= Work instruction =
Using the article on the countries of North America, answer these:
1. Which three countries does it call the largest in North America?
2. Which continents does it list as having larger populations than North America?
3. How many confirmed countries does it say are within the continent?

Given text: Begin

How Many Countries Are In North America – With Map?

Frequently, the continent of North America is identified primarily by the largest countries within it—the United States, Mexico, and Canada. However, those curious about how many countries are actually in North America will be pleased to know that the number far exceeds three—and you can learn as much by simply looking at a map! But there’s much more interesting information to be learned if we treat this study as more than a simple numbers game. Therefore, we’re going to take a closer look at the various countries within the North American continent.

We won’t be omitting the three big ones, of course. They make up such a considerable amount of North America’s population and landmass that it would be impossible to. However, it’s useful to know how they relate to the various other countries and territories in the continent, and what sorts of relationships they maintain.

If you have a piqued curiosity about the North American continent, we’ve got you covered.

North America—the Continent

The size of North America is respectably large when compared to the rest of Earth’s landmasses, and that holds true in several respects. It’s the third-largest continent in terms of surface area (after Asia and Africa) and has the fourth largest population (after Asia, Africa, and Europe.) Combined with South America, it comprises almost the entirety of all lands in Earth’s Western Hemisphere.

Speaking of South America, it bears quick mention that not every continental model in popular use around the world considers North America its own continent. A six-continent model that combines North and South America into a single continental entity—the Americas—routinely groups many continental facts about both landmasses together. However, for the sake of being concise and specific, we’re going to be using the seven-continent model for the duration of this article. After all, if we’re going to be looking specifically at North America, it’s helpful to view it as its own continental entity.

Countries of North America

The larger countries within North America are immediately identifiable based on their size alone, but there are actually 23 confirmed countries within the North American continent. This doesn’t include the various territories lacking their own sovereignty.

Given text: End
Data excerpt: Begin

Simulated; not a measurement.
{"material": "P6₃/mmc Zr₃Al₃C₅(0001) on P6₃/mcm Nb₅N₆(0001)", "family": "joints between two conductors", "design": {"substrate": "Nb5N6", "film": "Zr3Al3C5", "fit": 1}, "method": "One abrupt interface between two stoichiometric slabs in vacuum, at 0 K, with the film strained to the substrate. Indices are on the axes of each space group's standard setting. Each crystal was relaxed beforehand in r²SCAN+rVV10 in VASP. The learned potential PET-MAD ranked its faces and endings, and with D3 chose the arrangement, and but for magnetic metals and some other magnets set the film's thinning and inner displacements and each slab's far face, which DFT holds as they are. r²SCAN+rVV10 in our DFT code (PAW, 480 eV, dipole correction) relaxed up to 6 Å on each side of the interface, and the same atoms of each slab alone, for up to three pairs of endings. The values are those of the pair with the highest work of separation less the cost of its two cuts, which is the potential's less what the bare slabs gain in DFT.", "check_against_measurements": {"summary": "The works were compared with published values for 30 pairs. The 6 pairs of solid elements, whose values rest on estimated surface energies, were 0.27 J/m² off (root mean square), but the 24 of a metal on a carbide, nitride or boride, mostly measured as liquid drops and then raised by 28% (the median by which the solid metals' calculated surface energies exceed their liquids' measured surface tensions), were 1.3 J/m² too high on average, and their differences hardly beat predicting none (1.15 against 1.26 J/m²). The work functions of 41 faces, nearly all of elements, were 0.31 eV off, and 0.11 eV too low on average. Works between other compounds, and the distance, are unchecked. About a fifth of the library was added after this comparison: most of its magnets, ordered alloys and semimetals, every crystal of over 24 atoms, and those with Pr, Nd or a noble gas.", "properties": {"work of separation": {"bar": "missed, with an error in a change of 1.18 J/m², against a bar of 0.45 and 1.44 for predicting no change", "least_change_taken_as_resolved": "1.45 J/m²"}, "contact potential": {"bar": "missed, with an error in a change of 0.41 eV, against a bar of 0.30 and 0.82 for predicting no change", "least_change_taken_as_resolved": "0.45 eV"}}}, "warnings": ["Nothing tests how far the two crystals would react in time, or whether this interface could be grown. Other faces, endings or oxygen contents can give very different values."], "caution": "Some of these results are doubtful; see the notes after them.", "substrate": {"formula": "Nb5N6", "space_group": "P6_3/mcm", "lattice_lengths_A": [5.2, 5.2, 10.387], "face": "(0001)", "cells_in_the_ending": 1, "outer_planes_before_relaxing": "Nb, N₃ at 1.3 Å, Nb₃ at 2.6 Å (the cut goes through a plane of Nb₂, and leaves it partly filled, with Nb)", "on_the_relaxed_bare_face": "each element's outermost atom lies at a depth of 0.0 Å for Nb and 0.9 Å for N", "bare_work_function_eV": 3.51}, "film": {"formula": "Zr3Al3C5", "space_group": "P6_3/mmc", "lattice_lengths_A": [3.344, 3.344, 27.586], "face": "(0001)", "cells_in_the_ending": 1, "outer_planes_before_relaxing": "AlC, Al at 2.0 Å, C at 2.7 Å", "on_the_relaxed_bare_face": "each element's outermost atom lies at a depth of 0.0 Å for Al, 0.2 Å for C and 4.4 Å for Zr", "note": "The lattice lengths are the unstrained crystal's, and the bare levels the strained film's.", "bare_work_function_eV": 4.65}, "fit": "7 cells of Zr₃Al₃C₅(0001) on 3 of Nb₅N₆(0001), with [1-540] along [1-100], in 70.2 Å² and 176 atoms; the film is strained by +1.8% and +1.8% in the plane and −0.9% along its normal", "values": {"work_of_separation_J_per_m2": 2.5, "shortest_distance_across_A": 2.08, "contact_potential_eV": 1.13}, "standard_errors": {}, "definitions": {"work_of_separation_J_per_m2": "The energy to part the interface into two relaxed slabs, with the film still strained.", "shortest_distance_across_A": "The shortest distance between an atom of the substrate and one of the film.", "contact_potential_eV": "The film's work function less the substrate's, on the bare faces that join."}, "search": ["the learned potential PET-MAD, with D3's dispersion, relaxed 64 placings of 2 pairs of endings, and has a work of separation of 2.46 J/m² for this one", "Nb₅N₆ ends, before relaxing and in one cell of its face, in Nb, N₃ at 1.3 Å, Nb₃ at 2.6 Å (the cut goes through a plane of Nb₂, and leaves it partly filled, with Nb)", "Zr₃Al₃C₅ ends, before relaxing and in one cell of its face, in AlC, Al at 2.0 Å, C at 2.7 Å"], "other_endings": ["in the same DFT with Zr₃Al₃C₅ ending in Al, C at 0.7 Å, Zr at 2.3 Å, which ranks 0.95 J/m² behind: contact potential −0.74 eV and work of separation 1.59 J/m², with a bare work function of 2.78 eV for Zr₃Al₃C₅ and Al–Nb nearest across (its joined cell's furthest atom, of C, moved 0.34 Å)"], "bonding": "shortest distance across 2.08 Å (C–Nb, the film's atom first); contacts within 1.17 times their covalent radii and 0.7 Å of both atoms' shortest: C–Nb 10.0 per nm² at 2.08–2.77 Å, Al–Nb 5.7 per nm² at 2.60–2.85 Å", "structure": {"cell_A": [[0.0, 9.006, 0.0], [-7.8, -4.503, 0.0], [0.0, 0.0, 43.2]], "symbols": "Nb N N N Nb Nb Nb N N N Nb Nb N N N Nb Nb Nb N N N Nb Nb N N N Nb Nb Nb N N N Nb Nb N N N Nb Nb Nb N N N Nb Nb N N N Nb Nb Nb N N N Nb Nb N N N Nb Nb Nb N N N Nb Nb N N N Nb Nb Nb N N N Nb Nb N N N Nb Nb Nb N N N Nb Nb N N N Nb Nb Nb N N N Nb Al C Zr C Zr C Zr C Al Al C Al C Zr C Zr C Zr C Al Al C Al C Zr C Zr C Zr C Al Al C Al C Zr C Zr C Zr C Al Al C Al C Zr C Zr C Zr C Al Al C Al C Zr C Zr C Zr C Al Al C Al C Zr C Zr C Zr C Al Al C", "substrate_atoms": 99, "positions_from_the_learned_potential_A": [[-2.6, 1.5, 7.28], [-0.92, 1.51, 8.18], [-3.44, 2.94, 8.17], [-3.43, 0.04, 8.18], [-6.92, 3.05, 9.53], [-1.69, -0.04, 9.53], [-4.38, 1.48, 9.53], [-3.43, 0.01, 10.84], [-0.89, 1.52, 10.84], [-3.47, 2.96, 10.84], [-5.2, 3.0, 12.11], [-2.6, 1.5, 12.12], [-1.77, -0.0, 13.39], [-6.91, 2.97, 13.39], [-4.32, 1.53, 13.39], [-0.84, 1.46, 14.72], [-3.51, 0.0, 14.72], [-3.44, 3.04, 14.72], [-6.91, 2.97, 16.05], [-4.32, 1.53, 16.05], [-1.77, -0.0, 16.05], [-2.6, 1.5, 17.31], [-5.2, 3.0, 17.33], [-0.88, 1.52, 18.58], [-3.48, 2.97, 18.57], [-3.44, 0.0, 18.57], [-6.92, 3.05, 19.93], [-1.69, -0.04, 19.89], [-4.39, 1.48, 19.89], [-3.44, 0.05, 21.19], [-0.92, 1.5, 21.19], [-3.44, 2.95, 21.19], [-2.6, 1.5, 22.16], [-5.2, 6.0, 7.28], [-3.52, 6.01, 8.18], [-6.04, -1.56, 8.17], [-6.03, 4.54, 8.18], [-1.72, 3.05, 9.53], [-4.29, 4.46, 9.53], [-6.98, -3.02, 9.53], [-6.03, 4.51, 10.84], [-3.49, 6.03, 10.84], [-6.07, -1.54, 10.84], [-7.8, -1.5, 12.11], [-5.2, 6.0, 12.12], [-4.37, 4.5, 13.39], [-1.72, 2.97, 13.39], [-6.91, -2.97, 13.39], [-3.44, 5.96, 14.72], [-6.11, 4.5, 14.72], [-6.04, -1.46, 14.72], [-1.72, 2.97, 16.05], [-6.91, -2.97, 16.05], [-4.37, 4.5, 16.05], [-5.2, 6.0, 17.33], [-7.8, -1.51, 17.33], [-3.49, 6.04, 18.6], [-6.08, -1.54, 18.6], [-6.03, 4.51, 18.6], [-1.72, 3.06, 19.89], [-4.29, 4.48, 19.94], [-6.97, -3.03, 19.94], [-6.0, 4.54, 21.26], [-3.54, 6.04, 21.26], [-6.06, -1.59, 21.27], [-5.2, 6.0, 22.33], [-7.8, 1.5, 7.28], [-6.12, 1.51, 8.18], [-0.84, 7.45, 8.17], [-0.83, 4.54, 8.18], [-4.32, -1.45, 9.53], [-6.89, -0.04, 9.53], [-1.78, 5.99, 9.53], [-0.83, 4.51, 10.84], [-6.09, 1.52, 10.84], [-0.87, 7.47, 10.84], [-2.6, 7.5, 12.11], [-7.8, 1.5, 12.12], [-6.97, -0.0, 13.39], [-4.32, -1.53, 13.39], [-1.72, 6.04, 13.39], [-6.04, 1.46, 14.72], [-0.91, 4.5, 14.72], [-0.84, 7.55, 14.72], [-4.32, -1.53, 16.05], [-1.72, 6.04, 16.05], [-6.97, -0.0, 16.05], [-7.8, 1.5, 17.32], [-2.61, -1.51, 17.33], [-6.1, 1.53, 18.59], [-0.88, 7.46, 18.59], [-0.83, 4.52, 18.59], [-4.34, -1.46, 19.94], [-6.9, -0.04, 19.93], [-1.79, 5.99, 19.93], [-0.83, 4.58, 21.24], [-6.16, 1.49, 21.24], [-0.82, 7.43, 21.24], [-0.01, 6.0, 22.29], [-4.05, 2.78, 35.92], [-5.54, 4.07, 35.51], [-5.91, 2.14, 33.72], [-4.05, 2.78, 32.54], [-5.54, 4.07, 31.15], [-5.91, 2.14, 29.78], [-4.04, 2.79, 28.54], [-5.53, 4.07, 27.01], [-5.82, 2.14, 26.34], [-5.57, 3.95, 24.28], [-5.97, 2.06, 24.33], [-6.28, 0.21, 35.92], [-7.76, 1.49, 35.51], [-0.34, 4.07, 33.72], [-6.28, 0.21, 32.54], [-7.76, 1.49, 31.15], [-0.34, 4.07, 29.78], [-6.28, 0.19, 28.54], [-7.76, 1.49, 26.97], [-0.38, 3.99, 26.34], [-7.76, 1.49, 24.87], [-0.37, 4.16, 24.33], [-2.94, -0.43, 35.92], [-4.42, 0.85, 35.51], [-4.79, -1.08, 33.72], [-2.94, -0.44, 32.54], [-4.42, 0.85, 31.15], [-4.79, -1.08, 29.78], [-2.95, -0.43, 28.54], [-4.4, 0.81, 26.96], [-4.8, -1.14, 26.26], [-4.52, 0.75, 24.27], [-4.8, -1.19, 24.24], [-0.71, 2.14, 35.92], [-2.19, 3.42, 35.51], [-2.57, 1.49, 33.72], [-0.71, 2.14, 32.54], [-2.19, 3.42, 31.15], [-2.56, 1.49, 29.78], [-0.71, 2.12, 28.54], [-2.24, 3.42, 26.96], [-2.56, 1.49, 26.26], [-2.23, 3.55, 24.27], [-2.57, 1.49, 24.25], [-5.16, 6.0, 35.92], [-6.65, -1.72, 35.51], [-7.02, -3.65, 33.72], [-5.17, 5.99, 32.54], [-6.65, -1.72, 31.15], [-7.02, -3.65, 29.78], [-5.17, 5.99, 28.54], [-6.65, -1.73, 27.01], [-6.97, -3.64, 26.26], [-6.73, -1.64, 24.29], [-6.93, -3.61, 24.23], [-1.82, 5.35, 35.92], [-3.31, 6.64, 35.51], [-3.68, 4.71, 33.72], [-1.82, 5.35, 32.54], [-3.31, 6.64, 31.15], [-3.68, 4.71, 29.78], [-1.84, 5.36, 28.54], [-3.31, 6.64, 27.02], [-3.72, 4.75, 26.26], [-3.2, 6.66, 24.26], [-3.77, 4.76, 24.24], [-7.39, 3.42, 35.92], [-1.08, 0.21, 35.51], [-1.45, 7.28, 33.72], [-7.39, 3.42, 32.54], [-1.08, 0.21, 31.15], [-1.45, 7.28, 29.78], [-7.38, 3.43, 28.54], [-1.05, 0.24, 26.96], [-1.5, 7.36, 26.34], [-0.95, 0.17, 24.24], [-1.35, 7.26, 24.32]], "relaxed_positions_A": [[-2.6, 1.5, 7.28], [-0.92, 1.51, 8.18], [-3.44, 2.94, 8.17], [-3.43, 0.04, 8.18], [-6.92, 3.05, 9.53], [-1.69, -0.04, 9.53], [-4.38, 1.48, 9.53], [-3.43, 0.01, 10.84], [-0.89, 1.52, 10.84], [-3.47, 2.96, 10.84], [-5.2, 3.0, 12.11], [-2.6, 1.5, 12.12], [-1.77, 0.0, 13.39], [-6.91, 2.97, 13.39], [-4.32, 1.53, 13.39], [-0.84, 1.46, 14.72], [-3.51, 0.0, 14.72], [-3.44, 3.04, 14.72], [-6.91, 2.97, 16.05], [-4.32, 1.53, 16.05], [-1.77, 0.0, 16.05], [-2.59, 1.51, 17.36], [-5.2, 3.0, 17.29], [-0.88, 1.52, 18.54], [-3.47, 2.98, 18.54], [-3.45, 0.0, 18.54], [-6.92, 3.05, 19.9], [-1.69, -0.05, 19.86], [-4.41, 1.48, 19.86], [-3.44, 0.04, 21.16], [-0.93, 1.5, 21.16], [-3.45, 2.95, 21.16], [-2.61, 1.5, 22.13], [-5.2, 6.0, 7.28], [-3.52, 6.01, 8.18], [-6.04, -1.56, 8.17], [-6.03, 4.54, 8.18], [-1.72, 3.05, 9.53], [-4.29, 4.46, 9.53], [-6.98, -3.02, 9.53], [-6.03, 4.51, 10.84], [-3.49, 6.03, 10.84], [-6.07, -1.54, 10.84], [-7.8, -1.5, 12.11], [-5.2, 6.0, 12.12], [-4.37, 4.5, 13.39], [-1.72, 2.97, 13.39], [-6.91, -2.97, 13.39], [-3.44, 5.96, 14.72], [-6.11, 4.5, 14.72], [-6.04, -1.46, 14.72], [-1.72, 2.97, 16.05], [-6.91, -2.97, 16.05], [-4.37, 4.5, 16.05], [-5.2, 6.01, 17.37], [-7.79, -1.51, 17.3], [-3.49, 6.03, 18.56], [-6.08, -1.53, 18.57], [-6.03, 4.51, 18.56], [-1.72, 3.07, 19.86], [-4.29, 4.48, 19.9], [-6.98, -3.03, 19.9], [-5.99, 4.54, 21.22], [-3.54, 6.05, 21.22], [-6.08, -1.59, 21.22], [-5.21, 6.0, 22.29], [-7.8, 1.5, 7.28], [-6.12, 1.51, 8.18], [-0.84, 7.45, 8.17], [-0.83, 4.54, 8.18], [-4.32, -1.45, 9.53], [-6.89, -0.04, 9.53], [-1.78, 5.99, 9.53], [-0.83, 4.51, 10.84], [-6.09, 1.52, 10.84], [-0.87, 7.47, 10.84], [-2.6, 7.5, 12.11], [-7.8, 1.5, 12.12], [-6.97, 0.0, 13.39], [-4.32, -1.53, 13.39], [-1.72, 6.04, 13.39], [-6.04, 1.46, 14.72], [-0.91, 4.5, 14.72], [-0.84, 7.55, 14.72], [-4.32, -1.53, 16.05], [-1.72, 6.04, 16.05], [-6.97, 0.0, 16.05], [-7.8, 1.51, 17.37], [-2.6, -1.51, 17.3], [-6.09, 1.52, 18.55], [-0.87, 7.48, 18.55], [-0.84, 4.51, 18.55], [-4.34, -1.45, 19.91], [-6.9, -0.04, 19.9], [-1.79, 5.99, 19.9], [-0.83, 4.58, 21.18], [-6.17, 1.49, 21.18], [-0.82, 7.42, 21.19], [-0.01, 6.0, 22.28], [-4.06, 2.78, 35.89], [-5.55, 4.06, 35.48], [-5.92, 2.13, 33.7], [-4.06, 2.78, 32.51], [-5.55, 4.06, 31.12], [-5.92, 2.13, 29.75], [-4.05, 2.79, 28.53], [-5.54, 4.07, 27.0], [-5.82, 2.16, 26.31], [-5.59, 3.95, 24.23], [-6.0, 2.06, 24.3], [-6.29, 0.21, 35.89], [-7.78, 1.49, 35.48], [-0.35, 4.06, 33.7], [-6.29, 0.2, 32.51], [-7.78, 1.49, 31.12], [-0.35, 4.06, 29.75], [-6.29, 0.19, 28.52], [-7.78, 1.5, 26.95], [-0.38, 3.97, 26.31], [-7.77, 1.5, 24.88], [-0.38, 4.18, 24.29], [-2.95, -0.44, 35.89], [-4.43, 0.85, 35.48], [-4.81, -1.08, 33.7], [-2.95, -0.44, 32.51], [-4.43, 0.85, 31.12], [-4.81, -1.08, 29.75], [-2.97, -0.44, 28.53], [-4.41, 0.81, 26.92], [-4.81, -1.15, 26.23], [-4.55, 0.75, 24.27], [-4.81, -1.19, 24.2], [-0.72, 2.14, 35.89], [-2.21, 3.42, 35.48], [-2.58, 1.49, 33.7], [-0.72, 2.13, 32.51], [-2.21, 3.42, 31.12], [-2.58, 1.49, 29.75], [-0.71, 2.11, 28.53], [-2.25, 3.43, 26.92], [-2.57, 1.49, 26.24], [-2.24, 3.57, 24.26], [-2.58, 1.49, 24.21], [-5.18, 6.0, 35.89], [-6.66, -1.73, 35.48], [-7.04, -3.66, 33.7], [-5.18, 5.99, 32.51], [-6.66, -1.73, 31.12], [-7.03, -3.66, 29.75], [-5.18, 5.99, 28.53], [-6.66, -1.73, 27.0], [-6.97, -3.63, 26.23], [-6.74, -1.63, 24.23], [-6.94, -3.6, 24.19], [-1.83, 5.35, 35.89], [-3.32, 6.64, 35.48], [-3.69, 4.71, 33.7], [-1.84, 5.35, 32.51], [-3.32, 6.64, 31.12], [-3.69, 4.71, 29.75], [-1.85, 5.36, 28.52], [-3.33, 6.64, 27.01], [-3.75, 4.75, 26.23], [-3.2, 6.66, 24.21], [-3.79, 4.77, 24.2], [-7.41, 3.42, 35.89], [-1.09, 0.2, 35.48], [-1.46, 7.28, 33.7], [-7.41, 3.42, 32.51], [-1.09, 0.2, 31.12], [-1.46, 7.28, 29.75], [-7.39, 3.42, 28.52], [-1.07, 0.24, 26.92], [-1.53, 7.36, 26.31], [-0.95, 0.16, 24.24], [-1.36, 7.25, 24.29]], "largest_force_eV_per_A": 0.072}, "notes_on_the_results": {"warnings": ["Zr₃Al₃C₅ has few states at its Fermi level, which its faces, strain or doping can therefore move, and it's calculated without spin–orbit coupling."]}, "run_times": ["structure search with the learned potential PET-MAD and D3 (176 atoms): 435 s on 16 vCPUs (AMD EPYC).", "r²SCAN+rVV10 relaxation of a slab in our DFT code, 4 runs (77 to 176 atoms): 45 to 394 s each on 16 vCPUs (AMD EPYC, Intel Xeon).", "r²SCAN+rVV10 single point of a slab in our DFT code, 2 runs (176 atoms): 468 to 560 s each on 60 vCPUs (Intel Xeon).", "r²SCAN+rVV10 relaxation of a slab in our DFT code (99 atoms): 202 s on 16 vCPUs (AMD EPYC).", "r²SCAN+rVV10 single point of a slab in our DFT code (99 atoms): 1,276 s on 16 vCPUs (Intel Xeon).", "r²SCAN+rVV10 single point of a slab in our DFT code, 2 runs (77 atoms): 70 to 80 s each on 16 vCPUs (AMD EPYC)."]}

"hole_barrier_eV": "The Fermi level less the substrate's valence edge.", "work_of_separation_J_per_m2": "The energy to part the interface into two relaxed slabs, with the film still strained.", "shortest_distance_across_A": "The shortest distance between an atom of the substrate and one of the film.", "interface_dipole_eV": "How far joining raises the film's levels against the substrate's, from where a common vacuum level puts them.", "standard_errors": "Rough allowances for tied endings, a field in a slab or charge in r²SCAN's bands. They aren't statistical, and leave out the method's own error."}, "search": ["the learned potential PET-MAD, with D3's dispersion, relaxed 32 placings, and has a work of separation of 0.37 J/m² for this one", "AlNbO₄ ends, before relaxing and in one cell of its face, in AlO₂, NbO at 0.5 Å, O at 2.1 Å, O at 2.4 Å"], "other_endings": [], "bonding": "shortest distance across 2.87 Å (In–O, the film's atom first); contacts within 1.17 times their covalent radii and 0.7 Å of both atoms' shortest: none", "structure": {"cell_A": [[1.877, 6.054, 0.0], [-13.142, 6.054, 0.0], [0.0, 0.0, 44.8]], "symbols": "O O Al O Nb O O Nb O Al O O O O Al O Nb O O Nb O Al O O O O Al O Nb O O Nb O Al O O O O Al O Nb O O Nb O Al O O O O Al O Nb O O Nb O Al O O O O Al O Nb O O Nb O Al O O O O Al O Nb O O Nb O Al O O O O Al O Nb O O Nb O Al O O O O Al O Nb O O Nb O Al O O O O Al O Nb O O Nb O Al O O O O Al O Nb O O Nb O Al O O O O Al O Nb O O Nb O Al O O In In In In In In In In In In In In In In In In In In In In In In In In In In In In In In In In In In In In In In In In In In In In In In In In In In", "substrate_atoms": 144, "positions_from_the_learned_potential_A": [[-7.51, 8.1, 6.93], [-9.39, 10.33, 7.06], [-7.51, 9.89, 7.31], [-9.39, 5.83, 7.19], [-7.51, 6.36, 7.58], [-7.51, 9.79, 9.1], [-7.51, 6.49, 9.37], [-7.51, 9.94, 10.88], [-9.39, 10.46, 11.08], [-7.51, 6.34, 11.22], [-9.39, 6.0, 11.44], [-7.51, 8.17, 11.47], [-7.51, 10.1, 13.17], [-7.51, 6.23, 13.2], [-9.39, 5.88, 13.41], [-9.39, 7.81, 13.58], [-7.51, 8.34, 13.78], [-9.39, 5.72, 15.23], [-7.51, 8.48, 15.57], [-9.39, 5.86, 17.02], [-7.51, 6.39, 17.23], [-7.51, 8.32, 17.4], [-9.39, 7.97, 17.61], [-7.51, 10.15, 17.64], [-9.39, 6.04, 19.37], [-7.51, 8.2, 19.37], [-9.39, 7.86, 19.56], [-9.39, 9.8, 19.71], [-7.51, 10.32, 19.9], [-9.38, 7.75, 21.45], [-9.44, 4.37, 21.7], [-9.38, 7.84, 23.22], [-7.51, 8.39, 23.61], [-7.47, 10.36, 23.46], [-9.39, 9.99, 23.86], [-9.36, 6.1, 23.84], [-3.76, 8.1, 6.93], [-7.51, 4.27, 7.06], [-5.63, 3.84, 7.31], [-5.63, 5.83, 7.19], [-3.76, 6.36, 7.58], [-5.63, 3.74, 9.1], [-3.76, 6.49, 9.37], [-5.64, 3.88, 10.88], [-7.51, 4.41, 11.08], [-3.75, 6.34, 11.22], [-5.63, 6.0, 11.44], [-3.76, 8.17, 11.47], [-5.63, 4.05, 13.17], [-3.75, 6.23, 13.2], [-5.63, 5.88, 13.41], [-5.63, 7.81, 13.58], [-3.75, 8.34, 13.78], [-5.63, 5.72, 15.23], [-3.75,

Data excerpt: End

= Task output =
1. The United States, Mexico, and Canada.
2. Asia, Africa, and Europe.
3. 23.